In the text about a voltage regulator that tracks its input, what range of voltages is given as the one it should work over?
Start of Reading text
I'm working on a project where I need a voltage regulator that tracks the DC level of the input; it should remain a constant DC fraction, like
4/5ths or 2/3ds, below that input voltage while rejecting ripple. What makes this somewhat more difficult is that it needs to work at relatively high voltages, and over a fairly wide voltage range - say 50 to 150 volts. Load current is around 10 to 50mA-ish, voltage dependent.I've come up with a few implementations, but they've all been unsatisfactory in some way. The naive implementation, if the fraction is close enough to unity (so that the 317's input to output voltage rating isn't exceeded at the upper voltage limit), is to use something like an LM317 as a power follower: use a voltage divider on the supply, divide it down and filter the crap out of it and then apply it to the
317's adjust pin. Zeners would have to be added across the 317 to prevent blowing it on startup. It's really not much of a regulator, though; the output ripple is completely dependent upon how well the divided down reference is filtered.I've gone around in circles trying to think of a way to pre-regulate, but always seem to come back to the problem that any pre-reulator needs to track just above the output regulator, so it needs to know where the output is set, but the output is set based on the divider coming from the supply input, so the ripple gets injected into the pre-regulator as well.
End of Reading text
Start of Available data
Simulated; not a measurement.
{"series": "A molecule breaks one of a surface atom's bonds (the etchant: HF; the proton's relay: NH₃; the atom's end groups: (NH₂); the atom's bonds to the solid: 3; the kind of bond: an end group's)", "what_changes": "the surface and its site", "about": "These values are gathered from the members' own records, and the series may have further members that aren't given here. A pair of members is compared in the methods that have both. The methods disagree on it if two put it in opposite orders, each by more than any stated margin, and it's otherwise too close to tell if one is within that margin. Signs are counted likewise. A percentage is null where the mean size is within the margin. Agreement between methods doesn't show that they're right.", "quantities": [{"quantity": "the barrier from the lowest earlier minimum on the surface to the saddle, in eV", "methods_and_checks": [{"for": ["amorphous Si₃N₄ with 4.3 NH₂ and 4.3 NH per nm²; site 1; (*N)₃Si(NH₂); bond to NH₂", "amorphous Si₃N₄ with 4.3 NH₂ and 4.3 NH per nm²; site 2; (*N)₂(*NH)Si(NH₂); bond to NH₂", "amorphous Si₃N₄ with 4.3 NH₂ and 4.3 NH per nm²; site 3; (*N)₃Si(NH₂); bond to NH₂"], "about": "Plane-wave PAW DFT on slabs in VASP 6.6.1, with no zero-point terms. A learned potential proposed the structures, r²SCAN+rVV10 converged them, and any other method is a single point on those. Where 19 saddles from the same search were set against experiments, mostly for small molecules on silicon and metals, r²SCAN+rVV10's energy from the gas was off by 0.38 eV on average (76% of their mean size), and too low in 18. Against seven measured activation energies of eliminations from silanes, halodisilanes and germanes in the gas, r²SCAN+rVV10 with zero-point terms was off by 0.18 eV on average (8%), and missed our mark on the changes between like reactions (0.28 eV off, or about 100% of their mean size). On those molecules ωB97M-V (7%) and CCSD(T) (5%) met our marks. The highest step of one atom's removal didn't predict the measured activation energies of eight whole etches of Si and SiO₂, and missed our mark. Four of those, all by halogens or their atoms, had a stage for which no path to a stable product was found, and the other four were off by 1.0 eV on average (about 80%). These checks, and any counts of repeated searches, are from calculations in our DFT code, another code. The quickest 15 of 28 steps that were searched afresh in both codes had the same outcomes, and their r²SCAN+rVV10 barriers and other energies differed by a mean 0.012 eV (about 1%), and at most 0.04 eV. The other 13 are pending. RPBE has no dispersion term, so can put a state that dispersion binds, as it does a large adsorbed molecule, far too high. The methods' agreement is therefore also counted without it."}, {"for": ["β-Si₃N₄(10-10) with 4.5 NH₂ and 4.5 NH per nm²; site 1; (*N)₃Si(NH₂); bond to NH₂"], "about": "Plane-wave PAW DFT on slabs in VASP 6.6.1, with no zero-point terms. A learned potential proposed the structures, r²SCAN+rVV10 converged them, and any other method is a single point on those. Where 19 saddles from the same search were set against experiments, mostly for small molecules on silicon and metals, r²SCAN+rVV10's energy from the gas was off by 0.38 eV on average (76% of their mean size), and too low in 18. Against seven measured activation energies of eliminations from silanes, halodisilanes and germanes in the gas, r²SCAN+rVV10 with zero-point terms was off by 0.18 eV on average (8%), and missed our mark on the changes between like reactions (0.28 eV off, or about 100% of their mean size). On those molecules ωB97M-V (7%) and CCSD(T) (5%) met our marks. The highest step of one atom's removal didn't predict the measured activation energies of eight whole etches of Si and SiO₂, and missed our mark. Four of those, all by halogens or their atoms, had a stage for which no path to a stable product was found, and the other four were off by 1.0 eV on average (about 80%). These checks, and any counts of repeated searches, are from calculations in our DFT code, another code. The quickest 15 of 28 steps that were searched afresh in both codes had the same outcomes, and their r²SCAN+rVV10 barriers and other energies differed by a mean 0.012 eV (about 1%), and at most 0.04 eV. The other 13 are pending. RPBE has no dispersion term, so can put a state that dispersion binds, as it does a large adsorbed molecule, far too high. The methods' agreement is therefore also counted without it. A value “on a cluster” is a hybrid's on the slab, corrected to the named method on a cluster that is cut from it, and so isn't independent of that hybrid's."}], "members": [{"member": "amorphous Si₃N₄ with 4.3 NH₂ and 4.3 NH per nm²; site 1; (*N)₃Si(NH₂); bond to NH₂", "note": "Its own record lists a doubt.", "r²SCAN+rVV10": 1.0, "HSE06-D3(BJ)": 1.08, "rev-vdW-DF2": 0.95, "RPBE": 1.07}, {"member": "amorphous Si₃N₄ with 4.3 NH₂ and 4.3 NH per nm²; site 2; (*N)₂(*NH)Si(NH₂); bond to NH₂", "note": "Its own record lists a doubt.", "r²SCAN+rVV10": 0.88, "HSE06-D3(BJ)": 0.98, "rev-vdW-DF2": 0.8, "RPBE": 1.0}, {"member": "amorphous Si₃N₄ with 4.3 NH₂ and 4.3 NH per nm²; site 3; (*N)₃Si(NH₂); bond to NH₂", "note": "Its own record lists a doubt. In its adsorbed complex a proton is shared or has passed to a base.", "r²SCAN+rVV10": 1.23, "HSE06-D3(BJ)": 1.41, "rev-vdW-DF2": 1.2, "RPBE": 1.22}, {"member": "β-Si₃N₄(10-10) with 4.5 NH₂ and 4.5 NH per nm²; site 1; (*N)₃Si(NH₂); bond to NH₂", "r²SCAN+rVV10": 0.8, "CCSD(T) on a cluster": 0.77, "HSE06-D3(BJ)": 0.9, "rev-vdW-DF2": 0.81, "RPBE": 0.75, "ωB97M-V on a cluster": 0.77}], "agreement": {"margin": 0.03, "all methods but RPBE and CCSD(T) on a cluster and ωB97M-V on a cluster": {"on_each_member's_sign": {"agree": 4, "disagree": 0}, "on_each_pair's_order": {"agree": 5, "disagree": 0, "too_close_to_tell": 1}}, "all methods": {"on_each_member's_sign": {"agree": 4, "disagree": 0}, "on_each_pair's_order": {"agree": 5, "disagree": 0, "too_close_to_tell": 1}}, "HSE06-D3(BJ) against r²SCAN+rVV10": {"on_each_member's_sign": {"agree": 4, "disagree": 0}, "on_each_pair's_order": {"agree": 6, "disagree": 0}, "mean_difference": 0.115, "mean_absolute_difference_as_percent_of_the_mean_size": 11.8, "mean_absolute_difference_in_changes_between_members_as_percent_of_their_mean_size": 21.3}, "rev-vdW-DF2 against r²SCAN+rVV10": {"on_each_member's_sign": {"agree": 4, "disagree": 0}, "on_each_pair's_order": {"agree": 5, "disagree": 0, "too_close_to_tell": 1}, "mean_difference": -0.0375, "mean_absolute_difference_as_percent_of_the_mean_size": 4.3, "mean_absolute_difference_in_changes_between_members_as_percent_of_their_mean_size": 20.6}, "RPBE against r²SCAN+rVV10": {"on_each_member's_sign": {"agree": 4, "disagree": 0}, "on_each_pair's_order": {"agree": 6, "disagree": 0}, "mean_difference": 0.0325, "mean_absolute_difference_as_percent_of_the_mean_size": 6.4, "mean_absolute_difference_in_changes_between_members_as_percent_of_their_mean_size": 41.8}}}, {"quantity": "the largest rise on the whole way from the reactants to the products, any desorption included, in eV", "methods_and_checks": [{"for": ["amorphous Si₃N₄ with 4.3 NH₂ and 4.3 NH per nm²; site 1; (*N)₃Si(NH₂); bond to NH₂", "amorphous Si₃N₄ with 4.3 NH₂ and 4.3 NH per nm²; site 2; (*N)₂(*NH)Si(NH₂); bond to NH₂", "amorphous Si₃N₄ with 4.3 NH₂ and 4.3 NH per nm²; site 3; (*N)₃Si(NH₂); bond to NH₂"], "about": "Plane-wave PAW DFT on slabs in VASP 6.6.1, with no zero-point terms. A learned potential proposed the structures, r²SCAN+rVV10 converged them, and any other method is a single point on those. Where 19 saddles from the same search were set against experiments, mostly for small molecules on silicon and metals, r²SCAN+rVV10's energy from the gas was off by 0.38 eV on average (76% of their mean size), and too low in 18. Against seven measured activation energies of eliminations from silanes, halodisilanes and germanes in the gas, r²SCAN+rVV10 with zero-point terms was off by 0.18 eV on average (8%), and missed our mark on the changes between like reactions (0.28 eV off, or about 100% of their mean size). On those molecules ωB97M-V (7%) and CCSD(T) (5%) met our marks. The highest step of one atom's removal didn't predict the measured activation energies of eight whole etches of Si and SiO₂, and missed our mark. Four of those, all by halogens or their atoms, had a stage for which no path to a stable product was found, and the other four were off by 1.0 eV on average (about 80%). These checks, and any counts of repeated searches, are from calculations in our DFT code, another code. The quickest 15 of 28 steps that were searched afresh in both codes had the same outcomes, and their r²SCAN+rVV10 barriers and other energies differed by a mean 0.012 eV (about 1%), and at most 0.04 eV. The other 13 are pending. RPBE has no dispersion term, so can put a state that dispersion binds, as it does a large adsorbed molecule, far too high. The methods' agreement is therefore also counted without it."}, {"for": ["β-Si₃N₄(10-10) with 4.5 NH₂ and 4.5 NH per nm²; site 1; (*N)₃Si(NH₂); bond to NH₂"], "about": "Plane-wave PAW DFT on slabs in VASP 6.6.1, with no zero-point terms. A learned potential proposed the structures, r²SCAN+rVV10 converged them, and any other method is a single point on those. Where 19 saddles from the same search were set against experiments, mostly for small molecules on silicon and metals, r²SCAN+rVV10's energy from the gas was off by 0.38 eV on average (76% of their mean size), and too low in 18. Against seven measured activation energies of eliminations from silanes, halodisilanes and germanes in the gas, r²SCAN+rVV10 with zero-point terms was off by 0.18 eV on average (8%), and missed our mark on the changes between like reactions (0.28 eV off, or about 100% of their mean size). On those molecules ωB97M-V (7%) and CCSD(T) (5%) met our marks. The highest step of one atom's removal didn't predict the measured activation energies of eight whole etches of Si and SiO₂, and missed our mark. Four of those, 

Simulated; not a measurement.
{"formula": "SrSiO3", "space_group": "P2_1/c", "property": "Seebeck coefficient against doping and temperature", "of": {"carriers": "electrons"}, "method": {"name": "Boltzmann equation at a constant relaxation time, on r²SCAN's bands with spin–orbit coupling", "program": "The DFT code and BoltzTraP2 26.3.1", "known_error": "In our only tests with gaps over 1 eV in r²SCAN, on three oxides and TiCoSb, whose gaps reach 2.2 eV, it fell short of all 14 measured coefficients, typically by a third."}, "notes": ["BoltzTraP2 interpolated the bands from 103 k-points that symmetry leaves distinct, and misses further points near the edges by about 1 meV.", "Each mass is that of one parabolic band with as many electrons and the same conductivity or Seebeck coefficient.", "The values without an axis are for grains of all orientations side by side. In so low a symmetry the axes are the conductivity's principal ones, which are found anew at each doping and temperature.", "While one sign of carrier conducts, the coefficient depends on how the relaxation time changes with energy, and not on its length. The second set of values has scattering in proportion to the density of states, which in doped crystals missed measurements by more, nearly always falling short, and sometimes had the wrong sign.", "The highest power factor is sought among the dopings of 10¹⁷ to 10²¹ per cm³ that give the coefficient the carriers' own sign, and leave the Fermi level within 0.5 eV of the gap.", "Doping only moves the Fermi level in the static crystal's bands, which is crude at 10²¹ per cm³. Phonon drag and polarons are left out, and whether the crystal can be so doped or so heated isn't calculated.", "The remaining notes are on the crystal's structure and ground state.", "The measured crystal that matches it was made under high pressure, and may be only metastable at normal pressure.", "A real form can lie above another if it is made at high pressure or temperature. DFT can also misrank two forms, as r²SCAN puts rutile above anatase, and hcp Co above bcc.", "The gap in r²SCAN is typically 20 to 30% too narrow, by our tests."], "caution": "Some of these results are doubtful; see the notes after them.", "values": {"net_doping_per_cm3": [1e+18, 1e+19, 1e+20, 1e+21], "seebeck_coefficient_microvolt_per_K": {"300 K": [-388, -198, -61, null], "600 K": [-478, -283, -114, null], "900 K": [-532, -336, -154, null]}, "seebeck_coefficient_with_scattering_by_density_of_states_microvolt_per_K": {"300 K": [-339, -157, -38, null], "600 K": [-429, -236, -80, null], "900 K": [-482, -287, -114, null]}, "seebeck_coefficient_by_axis_microvolt_per_K": {"best conducting": {"300 K": [-388, -198, -61, null], "600 K": [-478, -284, -116, null], "900 K": [-533, -337, -156, null]}, "second": {"300 K": [-388, -198, -61, null], "600 K": [-478, -283, -113, null], "900 K": [-531, -334, -153, null]}, "third": {"300 K": [-388, -198, -61, null], "600 K": [-478, -283, -114, null], "900 K": [-532, -336, -154, null]}}, "conductivity_over_relaxation_time_1e18_per_ohm_m_s": {"300 K": [0.063, 0.63, 6.0, null], "600 K": [0.061, 0.61, 5.9, null], "900 K": [0.06, 0.6, 5.8, null]}, "conductivity_over_relaxation_time_by_axis_1e18_per_ohm_m_s": {"best conducting": {"300 K": [0.066, 0.65, 6.2, null], "600 K": [0.064, 0.64, 6.2, null], "900 K": [0.063, 0.63, 6.1, null]}, "second": {"300 K": [0.063, 0.63, 6.0, null], "600 K": [0.061, 0.61, 5.9, null], "900 K": [0.06, 0.59, 5.8, null]}, "third": {"300 K": [0.061, 0.6, 5.7, null], "600 K": [0.059, 0.59, 5.7, null], "900 K": [0.058, 0.58, 5.6, null]}}, "fermi_level_above_the_conduction_band_bottom_eV": {"300 K": [-0.05, 0.02, 0.17, null], "600 K": [-0.16, -0.03, 0.16, null], "900 K": [-0.29, -0.1, 0.13, null]}, "conductivity_mass_in_electron_masses": {"300 K": [0.45, 0.45, 0.47, null], "600 K": [0.46, 0.46, 0.48, null], "900 K": [0.47, 0.47, 0.48, null]}, "seebeck_mass_in_electron_masses": {"300 K": [0.44, 0.44, 0.45, null], "600 K": [0.44, 0.45, 0.46, null], "900 K": [0.45, 0.45, 0.46, null]}, "highest_power_factor_over_relaxation_time_1e10_W_per_m_K2_s": {"300 K": 2.7, "600 K": 7.8, "900 K": 14}, "doping_at_that_power_factor_per_cm3": {"300 K": 3e+19, "600 K": 8e+19, "900 K": 1e+20}, "seebeck_coefficient_at_that_power_factor_microvolt_per_K": {"300 K": -130, "600 K": -126, "900 K": -136}, "gap_of_these_bands_eV": 5.48}, "structure": {"cell": {"a": 7.476, "b": 6.079, "c": 13.487, "beta": 117}, "sites": [["Sr", "4e", 0.2151, 0.0994, 0.1256], ["Sr", "4e", 0.2565, 0.5907, 0.3404], ["Si", "4e", 0.1586, 0.0881, 0.4081], ["Si", "4e", 0.4505, 0.6498, 0.1183], ["O", "4e", 0.0122, 0.6163, 0.8529], ["O", "4e", 0.0564, 0.176, 0.8997], ["O", "4e", 0.3072, 0.0898, 0.3441], ["O", "4e", 0.318, 0.0596, 0.5422], ["O", "4e", 0.3979, 0.629, 0.5471], ["O", "4e", 0.4333, 0.6737, 0.2312]], "relaxed_in": "r²SCAN", "starting_structure": "a measured one from the Crystallography Open Database"}, "ground_state": {"method": "r²SCAN", "program": "dft", "energy_above_hull_meV_per_atom": 26, "magnetic_order": "none"}, "notes_on_the_results": {"notes": ["The bands have a gap of 5.48 eV, against a gap of 5.48 eV without spin–orbit coupling.", "Within 0.3 eV of their bottom, the conduction bands have minima at Γ (one valley).", "A null Seebeck coefficient at one doping is where the Fermi level would lie over 0.5 eV beyond the gap, which wasn't calculated.", "The remaining notes are on the crystal's structure and ground state.", "The crystal lies 26 meV per atom above another structure of this formula, a measured one (COD 2006166) in space group C2/c."]}, "run_times": {"this_property": ["r²SCAN+SOC single point with band energies, 3 runs (40 atoms, 18 k-points): from 48 s (bands at 28 k-points) to 1.9 min (bands at 74 k-points) on 16 vCPUs (AMD EPYC), summing to 3.7 min.", "BoltzTraP2, band interpolation and Boltzmann transport (40 atoms, 26 bands, 103 irreducible k-points): 5 s on 4 vCPUs (AMD EPYC).", "BoltzTraP2, band interpolation and search for valleys (40 atoms, 26 bands, 103 irreducible k-points): 3 s on 4 vCPUs (AMD EPYC).", "Together these used 60 vCPU-minutes."]}}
End of Available data
# Written solution:
50 to 150 volts